Position Paper: Experiences on Clustering High-Dimensional Data Using pbdR
Workshop: The 2017 International Workshop on Software Engineering for High Performance Computing in Computational and Data-Enabled Science and Engineering (SE-CoDeSE 2017)
Abstract: Motivation: Software engineering for HPC environments, in general, and for big data, in particular, faces a set of unique challenges including the high complexity of middleware and of computing environments. Tools that make it easier for scientists to use HPC are, therefore, of paramount importance. We provide an experience report of using one of such highly effective middleware pbdR that allow the scientist to use R programming language without, at least nominally, having to master many layers of HPC infrastructure, such as OpenMPI and ScaLAPACK.

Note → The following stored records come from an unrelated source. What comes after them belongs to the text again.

First-principles data

## clean ruthenium (0001) surface, ordered monolayer of the alcohol C4H10O (R-OH → RO* + ½ H2, R = butyl), 3.97 × 10¹⁴ molecules/cm², 1 per cell
optB88-vdW on rev-vdW-DF2 geometries results
remark: not checked against measurements
ΔE$_{rxn}$ per molecule (vs uncoated surface + gas, negative if favourable): -1.19 eV

## a Si dangling bond (backed by one Ge, one O and one Si) near the interface of HfO2/SiO2 on Si0.75Ge0.25(001) strained to Si, 0.6 Å into the Si0.75Ge0.25 from interface 1, the upper (001) face of Si0.75Ge0.25 against SiO2, total charge 0, reaction: Si-H + HCl → Si-Cl + H2
r2SCAN meta-GGA results
remark: one path at one site in one model; an end point may not be fully relaxed; not checked against measurements
reactant-state energy measured from the neutral passivated site and a gas-phase HCl molecule at infinite separation: -0.72 eV
E(TS) w.r.t. isolated passivated site (q = 0) + gas-phase HCl: 1.91 eV
energy of the final state with respect to the neutral passivated site alone and a free HCl molecule: -0.25 eV
reaction energy referenced to isolated reactants, with the products fully separated: -0.47 eV

## Ni-Ga compound Ni$_{2}$Ga in P6$_{3}$/mmc, r2SCAN-relaxed structure
HSE06 hybrid DFT results
remark: the lattice has imaginary phonons at 295 K in one or more functionals
ρλ along the a axis at constant λ: 9.40 ×10⁻¹⁶ Ω m²
c-axis ρ₀λ figure of merit in the constant-mean-free-path approximation: 24.7 ×10⁻¹⁶ Ω m²
resistivity-mean free path product ρλ in the constant-λ approximation (from the orientationally averaged conductivity): 11.8 ×10⁻¹⁶ Ω m²

## an isolated pair of neutral Ti and Y atoms, lowest electronic state found, relative to the separate atoms
scalar-relativistic Hartree-Fock results
remark: not checked against measurements
energy relative to the separated atoms at R = 1.2 Å: 57.09 eV
energy relative to the separated atoms at R = 1.3 Å: 38.45 eV
energy relative to the separated atoms at R = 1.4 Å: 26.17 eV
energy relative to the separated atoms at R = 1.5 Å: 18.02 eV
energy relative to the separated atoms at R = 1.6 Å: 12.63 eV
energy relative to the separated atoms at R = 1.8 Å: 6.617 eV

## InF$_{3}$ surface with (01-12) orientation, reaction In(OCH3)2* + F* → In vacancy + InF(OCH3)2(g) at a top In atom (originally bonded to 6 F), 1.17 nm² surface cell
rev-vdW-DF2//r2SCAN+rVV10 results
remark: not checked against measurements
desorption energy (E$_{des}$) of the etch product: 4.59 eV

## α-cristobalite SiO2(101) with 4.9 single silanols per nm², band of the O-H stretch of OH bonded to Si (2 modes per cell) at the reacting site before the step O-H* + Hf(NEtMe)4 → O-Hf(NEtMe)3* + HNEtMe, 1.6 nm² cell
r2SCAN+rVV10 results
remark: not checked against measurements
I$_{IR}$ per cell (E ⊥ surface): 8.9 km/mol

## aqueous [SbF3(OH)]⁻, seesaw, singlet
ωB97M-V/SMD//B3LYP-D4 with 12 explicit outer waters results
total IAO charge on the outer water molecules: -0.26 e

## oxygen vacancy with incorporated fluorine near the interface between amorphous SiO$_{2}$ and the amorphous InGaZnO$_{4}$ beneath it, 2.2 Å deep in a-InGaZnO$_{4}$, measured from interface 2
HSE06 hybrid DFT results
remark: one site in one model; the defect moves or rebonds away from this site; an unsure charge correction; a lower structure may be missing; not checked against measurements
reaction energy of passivation with F$_{2}$ as the atomic reservoir, E$_{F}$ at midgap of amorphous InGaZnO$_{4}$ (negative if exothermic): -2.60 eV
reaction energy of passivation by HF with release of 1/2 H$_{2}$, Fermi level at midgap of amorphous InGaZnO$_{4}$ (negative = exothermic): 0.31 eV

## CF$_{3}$COOH/Mo(110), clean surface, associative (non-dissociative) adsorption at 0.89 nm⁻²
vdW-DF2 results
remark: the same calculation in r2SCAN+rVV10 missed its lab check
E$_{slab}$+ads − E$_{slab}$ − E$_{ads}$,free: -1.65 eV

## CH$_{3}$CHCH$_{3}$ on the Ni/Si-terminated (111) surface of NiSi
RPBE//rev-vdW-DF2 results
remark: the same calculation in rev-vdW-DF2 missed its lab check
ΔE$_{form}$ (ref. CH$_{4}$(g) and H$_{2}$(g)): 1.69 eV

## free-standing (211) slab of antipolar orthorhombic (Pbca) HfO$_{2}$ with 4 cation layers, indexed with a = 10.0 Å, b = 5.2 Å, c = 5.0 Å, no adsorbates
r2SCAN on r2SCAN+rVV10 geometries results
remark: not checked against measurements
specific surface energy (mean of both faces): 1.38 J/m2
ΔE$_{tot}$ w.r.t. the bulk P21/c phase: 524.6 meV per cation
energy of the parent bulk crystal relative to the bulk monoclinic (P21/c) phase: 44.1 meV per cation
absolute difference in E$_{vac}$ between the top and bottom surfaces: 0.00 eV

## TaC in Fm-3m, in tension along [100], other stresses relaxed
r2SCAN meta-GGA results
remark: past the first instability in r2SCAN
minimum acoustic wave modulus ρv_min² (7.5% strain in tension): 133.4 GPa
minimum acoustic wave modulus ρv_min² (12.5% strain in tension): 47.4 GPa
Simulation summary

Task: estimate the PBEsol result for Zn2AlTaO6 (space group Fm-3m, no. 225).
Answer: cell volume per atom 10.8 Å³/atom

Task: estimate the GW (G₀W₀@PBE) result for tetragonal ZrO2.
Answer: calculated smallest direct gap 5.579 eV
In experiments on ZrO2 (tetragonal, P42/nmc), the smallest direct gap is 5.87 eV (film, nanostructure, 5 nm layers in Al2O3 nanolaminate, Al2O3 absorption subtracted, optical transmission and reflection).

Task: estimate the PBEsol result for MgZrN2 (space group R-3m, no. 166) (remark: without LO-TO splitting).
Answer: top zone-centre optical mode 627 1/cm

Q: What does HSE06 give for a two-dimensional crystal of GeSc2Se4 (-0.75% in-plane biaxial strain)?
A: The calculated Eg is 0.61 eV.

Q: What does PBE+U give for Zn2InMn3O8 (space group R-3m, no. 166)?
A: The magnetization M is 0.86 μB/atom.

Q: What does r²SCAN give for a two-dimensional crystal of InS?
A: The ionisation energy is 6.68 eV.

Task: estimate the rigid-ion Morse (force field) result for CaZnO2 (space group P-4m2, no. 115) (remark: doubtful: it relaxed to a cell whose proportions differ from the given one's by over 8%).
Answer: cell volume per atom 12.6 Å³/atom

Task: estimate the PBE result for Li3CuF6 (space group Pna21, no. 33).
Answer: cell volume per atom 10.3 Å³/atom

Q: What does LDA give for TiBrCl (space group P4/nmm, no. 129)?
A: The magnetization M is 0.67 μB/atom.

Task: estimate the r²SCAN result for Zr6CN3 (space group R3, no. 146) (+0.75% uniaxial strain parallel to [0001]).
Answer: cell volume per atom 14.8 Å³/atom

Task: estimate the PET-OMat-S (machine-learned potential) result for Pt3Co2Al5 (space group C2/m, no. 12) (remark: without LO-TO splitting).
Answer: top zone-centre optical mode 340 1/cm

Q: What does PBEsol give for MoFeB2 (space group Pmc21, no. 26) (-1% biaxial strain parallel to (100))?
A: The cell volume per atom is 9.0 Å³/atom.

Q: What does revPBE give for 4H-SiC (space group P63mc) (+0.5% biaxial strain in the (0001) plane)?
A: The hole effective mass (harmonic mean over directions) is 0.599 m₀, the E(ε) − E(0) is 0.701 meV/atom and the average in-plane stress (tensile positive) is 2.777 GPa.
In experiments on unstrained SiC (4H, P63mc), the hole mass is 1 m_e (300 K).

Task: estimate the HSE06@PBE result for SnSi5C6 (space group P3m1) (-1.5% uniaxial strain along [11-20]).
Answer: calculated Eg 1.37 eV

Q: What does r2SCAN+rVV10 give for SbFeO3 (space group R3m, no. 160) (-1.5% uniaxial strain parallel to [0001])?
A: The electron effective mass m* is 2.56 m₀.

Task: estimate the PBEsol result for CsCdBr3 (space group P63/mmc) (+1% uniaxial strain along [0001]).
Answer: cell volume per atom 33.9 Å³/atom
As measured, unstrained CsCdBr3 (P63mc) has a volume of 34.87 Å³/atom (293 K, diffraction).

Task: estimate the PBEsol result for LuRuB (space group P-62m, no. 189) (+1% biaxial strain parallel to (0001)) (remark: doubtful).
Answer: electronic DOS in a window of about ±0.2 eV centered on the Fermi energy 0.768 states/eV per atom and E(ε) − E(0) 2.287 meV/atom

Task: estimate the PBE result for orthorhombic MnP (space group Pnma) (+1.5% uniaxial strain along [010]).
Answer: maximum first-shell bond length around phosphorus 2.645 Å and avg. transverse strain εT -0.320 %

Q: What does PBEsol give for LiBGeO4 (space group I-4) (+2.4% biaxial strain in the (001) plane)?
A: The electron effective mass m* is 0.58 m₀.

Q: What does r²SCAN give for Sr2PtO2S2 (space group Imm2, no. 44) (remark: doubtful)?
A: The electronic DOS in a window of about ±0.2 eV centered on the Fermi energy is 0.082 states/eV per atom.

Q: What does PBE+D3(BJ) give for CuBiBr2I2 (space group P2/m, no. 10) (remark: without LO-TO splitting)?
A: The top zone-centre optical mode is 164 1/cm.

Task: estimate the PBEsol result for face-centered cubic Co.
Answer: electronic DOS in a window of about ±0.2 eV centered on the Fermi energy 1.138 states/eV per atom, mean Fermi speed 3.769 10⁵ m/s, spin polarisation near the Fermi level -74.11 %, VRH shear modulus G 115.0 GPa, Young's modulus (Voigt–Reuss–Hill average) 297.6 GPa and C11 332.1 GPa
Experimentally, it has a Young's modulus of 199.7 GPa (β (fcc), 298 K) and a C11 of 225 GPa (298 K). Experimentally, Co (P63/mmc) has a shear modulus of 76.5 GPa.

Task: estimate the PBE result for Y3ScCu4 (space group Im-3m, no. 229) (+3% biaxial strain parallel to (001)).
Answer: calculated Eg 0.00 eV

Q: What does r²SCAN give for KW2O4 (space group Fd-3m, no. 227) (pressure: 3 GPa)?
A: The electronic DOS in a window of about ±0.4 eV centered on the Fermi energy is 1.067 states/eV per atom.

Task: estimate the LDA result for Ge3Si3N8 (space group R3, no. 146).
Answer: electron effective mass m* 0.38 m₀

Task: estimate the LDA result for Ge7Sn (space group P3m1).
Answer: cell volume per atom 24.0 Å³/atom

Q: What does LDA give for CsMgBi (space group P4/nmm)?
A: The Debye temperature (elastic) is 145.2 K.

Q: What does PET-OMAD-S (machine-learned potential) give for Sn2Ge3Se3Te2 (space group R3m, no. 160) (-1.2% uniaxial strain parallel to [010])?
A: The E(ε) − E(0) is 0.484 meV/atom and the σ (uniaxial, tension positive) is -0.526 GPa.

Q: What does LDA give for TaNb2CN2 (space group C2, no. 5) (+1.2% biaxial strain parallel to (100))?
A: The E(ε) − E(0) is 6.043 meV/atom and the average in-plane stress (tensile positive) is 7.554 GPa.

Q: What does PBEsol give for Ga2TeS (space group P4/mmm) (at 4 GPa)?
A: The cell volume per atom is 20.1 Å³/atom.

Task: estimate the r²SCAN result for Zr2N2S (space group P63/mmc, no. 194).
Answer: static εr 21.7

Q: What does SevenNet-0 (machine-learned potential) give for SnSi4Ge5 (space group Imm2)?
A: The lowest zone-center optical phonon frequency (negative if imaginary) is 48.22 1/cm.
Ni5Ca4Te3O18 (space group C2/c)
functional: r2SCAN+U
volume per atom: 12.2 Å3/atom

ZrSc2Cs2S6 (space group C2/m)
functional: r2SCAN+rVV10
computed minimum vertical gap between the valence and conduction bands: 2.37 eV

TcP2O7 (space group P2_1)
functional: r2SCAN meta-GGA
E_above_hull: 0.0 meV/atom
cohesive energy per atom: 5.43 eV per atom
crystallographic density Dx: 3.42 g cm⁻³

CsKCl2O8 (space group R-3m)
functional: HSE06 hybrid DFT
computed minimum vertical gap between the valence and conduction bands: 7.89 eV
computed Eg^SOC: 7.87 eV

RhScBa3O6 (space group R-3c)
functional: GW (G0W0 from r2SCAN)
computed bandgap energy: 4.03 eV

Ga2CuPt4Fe (space group P4/mmm)
functional: r2SCAN meta-GGA
ε1 at 633 nm: -2.4
optical dielectric constant (imaginary part, 633 nm): 17

NbTa8 (space group I4/mmm)
functional: r2SCAN meta-GGA
minimum Ta–Ta interatomic distance: 2.85 Å
distance between the nearest tantalum and niobium atoms: 2.86 Å

HfZr2N (space group Cmc21)
functional: r2SCAN meta-GGA
N quadrupolar coupling constant CQ (absolute value): 0.325 MHz
highest zero-field quadrupole resonance frequency of the N nuclei: 0.288 MHz

Rh2RuCr (space group Pmm2)
functional: r2SCAN meta-GGA
Ru quadrupolar coupling constant CQ (absolute value): 14.5 MHz
highest zero-field quadrupole resonance frequency of the Ru nuclei: 4.21 MHz

Sr2Pd4AgSb3 (space group P-4m2)
functional: r2SCAN meta-GGA
average Bader charge of Sr: 1.45 e
average Bader charge of Pd: -0.63 e
average Bader charge of Ag: -0.10 e
average Bader charge of Sb: -0.09 e

AlRbCs2Cl6 (space group Fm-3m)
functional: r2SCAN+rVV10 shifted to the HSE06 gap
direct absorption onset at α = 10 μm⁻¹: 7.39 eV
α_dir(589 nm): 0.00 per μm
theoretical maximum power conversion efficiency of a 0.5 μm thick solar cell from direct absorption: 0.0 %

barium superoxide (space group C2/c)
functional: r2SCAN meta-GGA
resistivity × MFP, worst axis: 92.1 ×10⁻¹⁶ Ω m²
spin polarization of the current: -100 %

Mo2DyKO8 (space group Pbcn)
functional: r2SCAN shifted to the HSE06 gap
static index of refraction (electronic only): 1.95
ε∞: 3.78
n at 589 nm: 1.99
static electronic birefringence: 0.017
birefringence at 589 nm: 0.015
Abbe's number: 29

ZnRuNiTi (space group Pmmm)
functional: r2SCAN meta-GGA
Fermi-level density of states: 0.19 per eV per atom

Ni2CaO4 (space group P2/c)
functional: r2SCAN+U
magnetization M: 0.14 μB/atom

Ca2Fe2O7 (space group Imma)
functional: r2SCAN+U
resistivity × MFP, worst axis: 95.2 ×10⁻¹⁶ Ω m²

KNaPo5 (space group Cm)
functional: r2SCAN+rVV10
plasma frequency ωp: 1.96 eV
r.m.s. Fermi speed: 7.31 ×10⁵ m/s
product of electrical resistivity ρ and carrier mean free path λ: 102 ×10⁻¹⁶ Ω m²
smallest principal plasma frequency: 0.82 eV
maximum Drude plasma frequency: 2.95 eV
ρλ product along the best axis: 50.5 ×10⁻¹⁶ Ω m²

NpAuRb2O6 (space group I4/mmm)
functional: r2SCAN shifted to the HSE06 gap+SOC
static index of refraction (electronic only): 2.33
ε∞: 5.44
n at 589 nm: 2.82
static electronic birefringence: 0.558
birefringence at 589 nm: 1.149
direct absorption onset at α = 1 μm⁻¹: 2.10 eV

Cs2AgCrCl6 (space group Fm-3m)
functional: r2SCAN+SOC
orbital magnetic moment of silver with spins along c: 0.004 Bohr magnetons
orbital magnetic moment of chromium with spins along c: -0.022 Bohr magnetons
local orbital moment on Ag for spin quantisation along the a axis: 0.000 Bohr magnetons
local orbital moment on Cr for spin quantisation along the a axis: -0.022 Bohr magnetons

tungsten ditelluride (space group P-6m2)
functional: r2SCAN+rVV10
E_above_hull: 40 meV/atom
cohesive energy per atom: 4.54 eV per atom
crystallographic density Dx: 9.28 g cm⁻³
formation energy per atom including spin-orbit coupling: -0.044 eV per atom
experimental value: WTe2 (Pmn21): formation enthalpy = -38 kJ/mol (single crystal, 298.15 K, fluorine combustion calorimetry); WTe2 (orthorhombic, Pmn21): density = 9.43 g/cm³ (298 K)

FeTi4Sb2 (space group I4/mcm)
functional: r2SCAN meta-GGA
number of electrons in occupied 5p states per Sb atom: 3.8
DOS-weighted average of E − EF over occupied Sb 5p states: -3.13 eV

AuPdRh2Mg4 (space group R-3m)
functional: r2SCAN meta-GGA
ε1 at 633 nm: -8.0
optical dielectric constant (imaginary part, 633 nm): 16

Ba4CrSn3O12 (space group Im-3m)
functional: r2SCAN+U
number of electrons in occupied 5p states per Ba atom: 5.9
occupied Ba 5p band center relative to the valence band maximum: -10.63 eV
number of electrons in occupied 3d states per Cr atom: 4.0
occupied Cr 3d band center relative to the valence band maximum: -2.89 eV
number of electrons in occupied 5s states per Sn atom: 0.6
occupied Sn 5s band center relative to the valence band maximum: -7.26 eV

CrLi3Na3Br8 (space group C2/m)
functional: r2SCAN+U+rVV10 shifted to the HSE06 gap
direct absorption onset at α = 1 μm⁻¹: 2.81 eV
computed offset of the absorption onset above the band gap: 0.14 eV
direct absorption onset at α = 10 μm⁻¹: 5.95 eV
α_dir(589 nm): 0.00 per μm
theoretical maximum power conversion efficiency of a 0.5 μm thick solar cell from direct absorption: 3.8 %

SrLiSb (space group Pnma)
functional: r2SCAN+rVV10
electron mass parallel to the b-axis: 0.20 m0
electron m* (∥ a): 0.84 m0
electron effective mass along [001]: 1.2 m0

CrInSbF6 (space group P1)
functional: r2SCAN+U+rVV10
Cr magnetic moment: 3.00 Bohr magnetons

GaInCo2Fe2Ti2 (space group P-4m2)
functional: r2SCAN meta-GGA
plasma frequency ωp: 2.14 eV
r.m.s. Fermi speed: 2.43 ×10⁵ m/s
product of electrical resistivity ρ and carrier mean free path λ: 29.8 ×10⁻¹⁶ Ω m²
smallest principal plasma frequency: 1.58 eV
maximum Drude plasma frequency: 2.37 eV
ρλ product along the best axis: 25.2 ×10⁻¹⁶ Ω m²

VNbC2 (space group R-3m)
functional: r2SCAN meta-GGA
volume per atom: 10.1 Å3/atom

RuMg2La (space group Cmcm)
functional: r2SCAN meta-GGA
volume per atom: 23.3 Å3/atom

BiAgBa4 (space group C2/c)
functional: r2SCAN meta-GGA
plasma frequency ωp: 1.37 eV
r.m.s. Fermi speed: 2.26 ×10⁵ m/s
product of electrical resistivity ρ and carrier mean free path λ: 63.9 ×10⁻¹⁶ Ω m²
smallest principal plasma frequency: 0.96 eV
maximum Drude plasma frequency: 1.65 eV
ρλ product along the best axis: 47.7 ×10⁻¹⁶ Ω m²

ZrCoTlSe3 (space group P2_1/m)
functional: r2SCAN+rVV10
electron effective mass m*: 0.88 m0

Ni2CoCa2 (space group Immm)
functional: r2SCAN+SOC
orbital magnetic moment of cobalt with spins along c: 0.064 Bohr magnetons
orbital magnetic moment of nickel with spins along c: 0.036 Bohr magnetons
local orbital moment on Co for spin quantisation along the a axis: 0.079 Bohr magnetons
local orbital moment on Ni for spin quantisation along the a axis: 0.026 Bohr magnetons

Objective: To evaluate the extent to which middleware helps improve scientist productivity, we use pbdR to solve a real problem that we, as scientists, are investigating. Our big data comes from the commits on GitHub and other project hosting sites, and we are trying to cluster developers based on the text of these commit messages.
Context: We need to be able to identify the developer for every commit and to identify commits for a single developer. Developer identifiers in the commits, such as login, email, and name are often spelled in multiple ways since that information may come from different version control systems and may depend on which computer is used.
Method: We train a Doc2Vec model where existing credentials are used as a document identifier and then use the resulting 200-dimensional vectors for the 2.3M identifiers to cluster these identifiers so that each cluster represents a specific individual.